Russian River storm relief to be aided by Redwood Credit Union campaign
Sitting behind the wheel of a backhoe Saturday, Kear Koch of Monte Rio scooped mud and other debris deposited by last week’s flooding along the Russian River into an industrial-size waste bin.
Storm waters had lapped at the second floor of his elevated house while inundating the ramshackle collection of travel trailers and RVs on his property, where about 10 other people live.
Strong currents also scattered all manner of possessions that had been accumulating around his Bohemian Highway compound. As he tipped the tractor’s bucket, discarded propane tanks, soggy mattresses and old furniture tumbled into the trash container.
“It’s a nightmare,” said Koch, 62, as he surveyed the scene in mud-splattered clothes. “And it’s ongoing.”
Even as a new storm approaches the North Coast, a massive cleanup is underway after heavy rains pushed the river to its highest level in 10 years, causing moderate flooding that threatened up to 800 homes.
County officials are still trying to determine the number of people affected by the high water, but damage to county roads alone is now estimated at $7.1 million.
Damage to private property could be millions of dollars more. Seven Guernewood homes that had been in the path of a mudslide remained red-tagged and off-limits to residents Saturday.
Another potent storm was forecast to arrive Wednesday.

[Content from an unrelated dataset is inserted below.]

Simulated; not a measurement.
{"formula": "Ca2NiRuSn4", "space_group": "Amm2", "property": "Mössbauer parameters", "of": {"nucleus": "99Ru"}, "method": {"name": "r²SCAN", "program": "dft", "known_error": "In our tests its isomer shifts missed 11 measured ones by 0.06 mm/s on average, of a range of 1.9."}, "notes": ["The parameters are for atoms at rest. Velocities are for the γ ray of 89.4 keV. The coupling is eQVzz, for the excited level's tabulated quadrupole moment Q of +231 mb (Stone, IAEA, INDC(NDS)-0833, 2021).", "The isomer shift is against Ru metal, from the density at the nucleus by a straight line that is fitted to the measured shifts of 11 sites. Four of those are complex ions, which we calculated in salts of our own choice. We haven't compared this nucleus's calculated couplings with measured ones.", "Spin–orbit coupling is left out, which can move the gradients at and beside Sn. In our tests it moved some heavy elements' by next to nothing, and Bi's in Bi₂Se₃ by over half.", "Where the asymmetry is near 1, the signs and Vzz's axis say little."], "values": {"sites": {"Ru": {"isomer_shift_mm_per_s": -0.52, "quadrupole_coupling_mm_per_s": -0.3, "Vzz_1e21_V_per_m2": -3.92, "asymmetry": 0.89, "Vzz_axis": "along b"}}}, "structure": {"cell": {"a": 7.398, "b": 4.285, "c": 11.003}, "sites": [["Ca", "2a", 0, 0, 0], ["Ca", "2b", 0.5, 0, 0.1276], ["Ni", "2a", 0, 0, 0.2758], ["Ru", "2b", 0.5, 0, 0.8522], ["Sn", "4c", 0.1976, 0, 0.7091], ["Sn", "4c", 0.2934, 0, 0.4154]], "relaxed_in": "r²SCAN", "starting_structure": "a calculated one from the Open Quantum Materials Database"}, "ground_state": {"method": "r²SCAN", "program": "dft", "energy_above_hull_meV_per_atom": 5, "magnetic_order": "none"}, "notes_on_the_results": {"notes": ["By Löwdin's projections, Ru's d orbitals hold 7.69 electrons, and dxy + dx²−y² − (dxz + dyz)/2 − dz² is −0.09, with z along the axis of Vzz. These counts move charge from anions to cations, so they compare only between sites with like neighbours, and to about 0.03 electron. A positive imbalance makes Vzz more positive, but uneven p orbitals, which aren't counted, often outweigh it."]}, "run_times": {"this_property": ["r²SCAN single point with electric field gradients, 2 runs (8 atoms): 32 s (1,080 k-points) and 36 s (2,240 k-points) on 16 vCPUs (AMD EPYC).", "r²SCAN single point (8 atoms, 540 k-points): 66 s on 4 vCPUs (AMD EPYC).", "Together these used 23 vCPU-minutes."]}}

To help out flood victims, Redwood Credit Union, in partnership with The Press Democrat and county Supervisors James Gore and Lynda Hopkins, has opened a relief fund. Donations collected in an online account will go to displaced people for things such as temporary lodging, food or clothing or to small businesses affected by the storms.
“Every dollar that goes into it will go to people in need,” said Cynthia Negri, the credit union’s chief operating officer.
Negri was among a group of community leaders Saturday who gathered at the Sonoma County Water Agency’s new education center at Wohler Bridge to discuss the cleanup, fundraising efforts and other ways to help flood victims.
“We cover the news, but we are also part of this community so we want to get the word out about those along the river who most need our help,” said Catherine Barnett, executive editor of The Press Democrat.
Water that swamped low-lying areas when the river overran its banks swept away garbage and items stored under people’s houses. It also washed away debris from homeless encampments, clogging the river and area beaches with tons of trash.
Old batteries, tires and discarded car parts were among the piles of junk washed into the river, according to Hopkins. Also, an unknown number of RVs and abandoned cars were destroyed and will need to be removed.
“We don’t have a community without the Russian River,” Gore said. “But at the same time, we have to mind our maker.”
In response, local organizations were fanning out to clean it up. Members of the Clean River Alliance were meeting at 10 a.m. today in the Guerneville Plaza. Waste haulers were placing dumpsters throughout the area. The Guerneville transfer station will accept hazardous materials next Saturday.
As the sun shone Saturday, many residents were out mopping floors, clearing trees from yards and tossing debris into bins.
Guerneville resident Wendy Bignall used a squeegee to push mud from the surface of Mill Street, which she said was nicknamed “Submarine Flats” because it is so prone to flooding.
Standing in muddy fishing waders, she explained how she had to truck in 5,000 gallons of water to spray the underside of her elevated house, which became choked with sediment from a nearby creek.
“A lot of this is Fife Creek puke,” she said.
Her neighbor, Ron Chaney, used a backhoe to clear mud from his driveway. He said fallen trees blocked the creek, adding to the problem.
“This is the worst I’ve seen in 15 years,” Chaney said.